Other natural oceanographic phenomena can cause deoxygenation of parts of the water column. For example, enclosed bodies of water such as fjords or the Black Sea have shallow sills at their entrances causing water to be stagnant there for a long time. The eastern tropical Pacific Ocean and Northern Indian Ocean have lowered oxygen concentrations which are thought to be in regions where there is minimal circulation to replace the oxygen that is consumed.
Oregon
Off the coast of Cape Perpetua, Oregon, there is also a dead zone with a 2006 reported size of 300 square miles.[2] This dead zone is unique in that it only exists during the summer, perhaps due to seasonal wind patterns.
Gulf of Mexico
Currently the most notorious dead zone is a 22,126 square kilometer (8,543 square mile) region in the Gulf of Mexico, where the Mississippi River dumps high-nutrient runoff from its vast drainage basin, which includes the heart of U.S. agribusiness, the Midwest, affecting important shrimp fishing grounds. This is equivalent to a dead zone the size of the State of New Jersey. A dead zone off the coast of Texas near Freeport was also discovered in July 2007.[3]
Reversal of dead zones
Dead zones are not irreversible The Black Sea dead zone, previously the largest dead zone in the world, largely disappeared between 1991 and 2001 after fertilizers became too costly to use following the collapse of the Soviet Union and the demise of centrally planned economies in Eastern and Central Europe.
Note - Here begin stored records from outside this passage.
{"compound": "amorphous S50Te27Ga23", "method": "an ML model of a learned potential", "ρ [g/cm^3]": 4.02}
{"compound": "amorphous H53Si25Cu15N7 (2.510 g/cc)", "method": "ML-r2SCAN+rVV10", "remark": "a learned potential made the glass", "formation energy [eV atom⁻¹]": 0.09}
{"compound": "Sr4PbO6", "space_group": "R-3c", "method": "ML-r2SCAN", "formation energy from the elements [eV atom⁻¹]": -2.52}
{"compound": "Sb in Ru at 450 K", "method": "ML-r2SCAN", "GB segregation free energy [eV]": -0.80}
{"compound": "amorphous Al2O3-La2O3-Ta2O5-SiO2 (29.5 mol% La2O3, 28.6 mol% Ta2O5 and 9.5 mol% SiO2, balance Al2O3)", "method": "ML-r2SCAN", "remark": "a learned potential made the glass", "estimated band gap including tail states [eV]": 4.12}
{"compound": "Sr2V2Tc2O7", "space_group": "P1, #1", "method": "ML-r2SCAN+U", "estimated E_gap [eV]": 0.31}
{"compound": "Tl4AlBr3Cl4", "space_group": "P6_3, #173", "system": "S dopant on a Cl site (S_Cl)", "method": "an ML model of the study of a defect (r2SCAN+rVV10, against HSE06's band edges, with one trapped carrier's self-interaction removed)", "remark": "further charges may be stable", "defect formation energy E_f (EF at midgap, most favorable chemical potentials) [eV]": 0.31}
{"compound": "ScNiGa2/GaSb(110)", "method": "ML-r2SCAN with HSE06 band edges", "remark": "this method failed a lab check", "n-type Schottky barrier height [eV]": 0.22}
{"compound": "SrLa2NbN4F", "space_group": "I4/mcm, #140", "method": "ML-HSE06", "estimated E_gap [eV]": 2.31}
{"compound": "(131)-oriented ZrVCrB7 surface", "space_group": "Cmcm, #63", "method": "ML-r2SCAN", "specific surface energy [J m-2]": 2.45}
{"compound": "LiMoO2F3", "space_group": "Imma, #74", "method": "ML-r2SCAN", "electron effective mass [m0]": 3.9}
{"compound": "InTiF6", "space_group": "P-1", "system": "at 300 K", "method": "ML-r2SCAN+U", "κL (isotopically pure) [W m-1 K-1]": 3.6}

Fishing has again become a major economic activity in the region.[4]
While the Black Sea “cleanup” was largely unintentional and involved a drop in hard-to-control fertilizer usage, the U.N. has advocated other cleanups by reducing large industrial emissions.[4] From 1985-2000, the North Sea dead zone had nitrogen reduced by 37% when policy efforts by countries on the Rhine River reduced sewage and industrial emissions of nitrogen into the water.
The chemical Aluminium sulfate can be used to reduce phosphates in water.
http://seattletimes.nwsource.com/html/nationworld/2004182252_webdeadzone15m.html
Off the coast of Washington, the old numbers tell a different story, said University of Washington oceanographer Barbara Hickey. Zones of low-oxygen water have long been common in the summers.
“Definitely in the ’60s and ’70s we saw numerous examples of extremely low oxygen,” she said. For the past three years, Hickey and her colleagues have been collecting more detailed data from a research buoy off Kalaloch, on Washington’s coast. But it’s too early to say whether the dead zones are intensifying or spreading, Hickey said.
Hickey also cautioned against drawing conclusions about the role of global warming in Oregon’s dead zones. “It’s dangerous to project out too soon.”

April 20, 2009 2:31 pm

[snip truly OT, let’s stick to the EPA here]

April 20, 2009 2:35 pm

Who knows…Perhaps you were invaded by aliens who do not breath oxygen and consequently do not exhale CO2 and they need to change earth’ s atmosphere to a more friendly for them composition.

Kum Dollison
April 20, 2009 2:36 pm
April 20, 2009 2:39 pm

timetochooseagain,
A net increase in transpiration would be balanced by an increase in precipitation, all things being equal. There certainly could be local effects where increasing transpiration could increase the humidity without reaching the dew point, but on larger scales the water vapor content of the atmosphere is constrained by the temperature.
Smokey,
To be perfectly honest, I’d never even heard of the Grantham Foundation before someone brought it up here awhile back. Good digging though. I blog in my spare time (or to procrastinate working on the energy use mapping project I’m currently involved with), just like the rest of you, and my views are certainly not influenced by the alumni or foundations that support the Yale Forum. If you complain (and rightly so) about people unfairly accusing skeptics of being on the “payroll of big oil” the least you could do is reciprocate the favor. Regardless, given that this is a science blog, shouldn’t our arguments focus on the content of our ideas?